Karashi in the mayonnaise is the smallest possible change you can make to a tamago sando, and it is also one of the most effective. The build is otherwise the standard one, mashed hard-boiled egg between soft trimmed shokupan, but the kewpie binding the filling is spiked with karashi, the sharp Japanese mustard, so a thread of clean nasal heat runs underneath the familiar cool creaminess. Karashi is not a condiment that sits on the tongue the way Western mustards do; it hits high and fast in the sinuses and then clears, which means it cuts the richness of the egg-and-mayo mass without leaving a lingering bitterness. The sandwich still tastes like a tamago sando.

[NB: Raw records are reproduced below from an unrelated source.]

Computed values

Compound  Space group  System  Method  Remark  Result
hexagonal elemental ruthenium (Ru)  P6_3/mmc  ledge along [0001] on the (10-10)-oriented surface, unreconstructed, terrace ending in a close pair of planes, one layer high, from the vicinal (3-1-20) surface with terraces 6.7 Å wide, second lowest-energy edge termination in PBEsol, whose least coordinated atom is Ru with 5 neighbours  DFT (PBEsol)  the same calculation in r2SCAN+rVV10 missed its lab check  step energy per repeat unit along the edge 1198 meV; step formation energy β per unit length 282.9 meV/Å
cubic ruthenium monoaluminide (RuAl)  Pm-3m  step running parallel to [010] on Al-terminated (100) terraces, unreconstructed, one layer high, from the vicinal (401) surface with terraces 11.9 Å wide, lowest-energy edge termination in PBEsol at midway chemical potentials, whose least coordinated atom is Al with 6 neighbours, with 0.5 more Al atoms per period than the crystal and its terraces would have  RPBE on rescaled PBEsol geometries  the same calculation in r2SCAN+rVV10 missed its lab check  step energy per repeat unit at the midpoint of the pure-element chemical potential limits 885 meV; step line energy at the midpoint of the chemical potential range bounded by the pure elements 292.9 meV/Å; E_step per period (Ru-rich, μ_Ru = μ of pure Ru) 1199 meV; E_step per period (Al-rich, μ_Al = μ of pure Al) 570 meV
cubic nickel monoaluminide (NiAl)  Pm-3m  step running parallel to [010] on Al-terminated (100) terraces, unreconstructed, one layer high, from the vicinal (501) surface with terraces 14.3 Å wide, second lowest-energy edge termination in PBEsol at midway chemical potentials, whose least coordinated atom is Al with 6 neighbours, with 0.5 more Al atoms per period than the crystal and its terraces would have  LDA on rescaled PBEsol geometries  the same calculation in r2SCAN+rVV10 missed its lab check; may include a rearrangement that the flat terrace's cell can't make  step energy per repeat unit at the midpoint of the pure-element chemical potential limits 544 meV; step line energy at the midpoint of the chemical potential range bounded by the pure elements 191.6 meV/Å; E_step per period (Ni-rich, μ_Ni = μ of pure Ni) 898 meV; E_step per period (Al-rich, μ_Al = μ of pure Al) 189 meV
CoSi2  -  B step (close-packed, with a triangular microfacet) on the (111) surface, fluorite structure, unreconstructed, terrace ending in a whole Si-Co-Si layer, one layer high, from the vicinal (110) surface with terraces 4.3 Å wide, second lowest-energy edge termination in PBEsol at midway chemical potentials, whose least coordinated atom is Si with 3 neighbours, with 1 more Si atom per period than the crystal and its terraces would have  DFT (PBEsol)  the same calculation in r2SCAN+rVV10 missed its lab check  step energy per repeat unit at the midpoint of the pure-element chemical potential limits 1442 meV; step line energy at the midpoint of the chemical potential range bounded by the pure elements 383.9 meV/Å; E_step per period (Co-rich, μ_Co = μ of pure Co) 1880 meV; E_step per period (Si-rich, μ_Si = μ of pure Si) 1005 meV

It just has a spine.
The craft is calibration, because karashi is potent and the margin for error is narrow. The egg is hard-cooked and chopped or pressed in the usual way and bound with kewpie, but the mustard is whisked into the mayonnaise before it meets the egg so the heat is distributed evenly rather than landing in hot pockets. The quantity is the whole game: enough that the warmth is unmistakable and the filling reads as deliberately seasoned, not so much that it overwhelms the mild egg and turns punishing. The shokupan stays soft and untoasted, its sweetness now playing against the mustard's bite as well as the egg's tang. A good one is balanced, the karashi announcing itself as a clean rising heat that fades before the next bite, the filling still glossy and cohesive and spread corner to corner. A sloppy one either buries the mustard so far that the upgrade is invisible, or overshoots so the heat scorches and the egg disappears behind it, or distributes it unevenly so one bite is bland and the next is harsh. The bind is the same structural job as the plain version, holding the slices and staying creamy without weeping, with the extra demand that the mustard be fully emulsified into the mayo so the seasoning is uniform across the whole filling.

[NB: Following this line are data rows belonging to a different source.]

Ta2Mn3Fe (space group P4/mmm, no. 123); PBEsol+DMFT at 600 K with a fixed double counting; smaller of the magnetic-ion shares of the valence and conduction band edge states in DMFT, taken as 0 when no gap exists or a wide band sets it 0.00 %
Nb4Fe3CoSb4 (space group P-43m, no. 215), double counting: fixed, bands: pbesol, kelvin: 600; PBEsol+DMFT at 600 K with a fixed double counting; smaller of the magnetic-ion shares of the valence and conduction band edge states in DMFT, taken as 0 when no gap exists or a wide band sets it 0.00 %
Co2PdIn2 (space group I4/mmm, no. 139), double counting: fixed, bands: r2scan, kelvin: 600; r2SCAN+DMFT at 600 K with a fixed double counting; smaller of the magnetic-ion shares of the valence and conduction band edge states in DMFT, taken as 0 when no gap exists or a wide band sets it 0.00 %
MnFe4N5 (space group I-4, no. 82), double counting: following, bands: r2scan, kelvin: 600; r2SCAN+DMFT at 600 K; smaller of the magnetic-ion shares of the valence and conduction band edge states in DMFT, taken as 0 when no gap exists or a wide band sets it 0.00 %
MgScV2MoN5 (space group P63mc), double counting: fixed, bands: r2scan, kelvin: 600; r2SCAN+DMFT at 600 K with a fixed double counting; smaller of the magnetic-ion shares of the valence and conduction band edge states in DMFT, taken as 0 when no gap exists or a wide band sets it 0.00 %
Ni2RhIn (space group F-43m, no. 216), double counting: fixed, bands: r2scan, kelvin: 600; r2SCAN+DMFT at 600 K with a fixed double counting; smaller of the magnetic-ion shares of the valence and conduction band edge states in DMFT, taken as 0 when no gap exists or a wide band sets it 0.00 %
Co3PdSb4 (space group P6_3/mmc, no. 194), double counting: fixed, kelvin: 600; PBEsol+DMFT at 600 K with a fixed double counting; smaller of the magnetic-ion shares of the valence and conduction band edge states in DMFT, taken as 0 when no gap exists or a wide band sets it 0.00 %
Ba3Nb2O7 (space group I4/mmm); PBEsol+DMFT at 600 K; smaller of the magnetic-ion shares of the valence and conduction band edge states in DMFT, taken as 0 when no gap exists or a wide band sets it 0.00 %
marcasite-type CoSe2, double counting: fixed, bands: r2scan, kelvin: 600; r2SCAN+DMFT at 600 K with a fixed double counting; smaller of the magnetic-ion shares of the valence and conduction band edge states in DMFT, taken as 0 when no gap exists or a wide band sets it 0.00 %
ThFe4Ni8 (space group I4/mmm, no. 139), double counting: fixed, kelvin: 600; r2SCAN+DMFT at 600 K with a fixed double counting; smaller of the magnetic-ion shares of the valence and conduction band edge states in DMFT, taken as 0 when no gap exists or a wide band sets it 0.00 %
MnAl3 (space group I4/mmm), double counting: fixed, bands: r2scan, kelvin: 600; r2SCAN+DMFT at 600 K with a fixed double counting; smaller of the magnetic-ion shares of the valence and conduction band edge states in DMFT, taken as 0 when no gap exists or a wide band sets it 0.00 %
LiV2C21S4 (space group P1, no. 1), double counting: fixed, bands: r2scan, kelvin: 600; r2SCAN+DMFT at 600 K with a fixed double counting; smaller of the magnetic-ion shares of the valence and conduction band edge states in DMFT, taken as 0 when no gap exists or a wide band sets it 0.00 %
FeNiSbAs (space group P2_1/m, no. 11), double counting: fixed, bands: r2scan, kelvin: 600; r2SCAN+DMFT at 600 K with a fixed double counting; smaller of the magnetic-ion shares of the valence and conduction band edge states in DMFT, taken as 0 when no gap exists or a wide band sets it 0.00 %
LaFe5P3 (space group Pnma, no. 62); r2SCAN+DMFT at 600 K with a fixed double counting; smaller of the magnetic-ion shares of the valence and conduction band edge states in DMFT, taken as 0 when no gap exists or a wide band sets it 0.00 %
h-YMnO3 (space group P6_3cm, no. 185), double counting: following, kelvin: 600; r2SCAN+DMFT at 600 K; smaller of the magnetic-ion shares of the valence and conduction band edge states in DMFT, taken as 0 when no gap exists or a wide band sets it 62 %
MnFeAs (space group P-62m, no. 189), double counting: fixed, bands: r2scan, kelvin: 600; r2SCAN+DMFT at 600 K with a fixed double counting; smaller of the magnetic-ion shares of the valence and conduction band edge states in DMFT, taken as 0 when no gap exists or a wide band sets it 0.00 %; average long-lived magnetic moment of the Mn atoms from DMFT 3.40 μ_B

That keeps this in the seasoning-tweak branch of the tamago family, a sandwich about adjusting the dressing rather than reworking the egg or the bread. The variations move along the heat source and its intensity: some push the karashi harder for a genuinely bracing build, some round it with a little honey or extra mayonnaise to soften the edge, some swap toward wasabi for a greener, more volatile sharpness or fold in black pepper for a duller, warmer heat instead. Each of those changes the character of the bite in a distinct direction and deserves its own article rather than being crowded in here.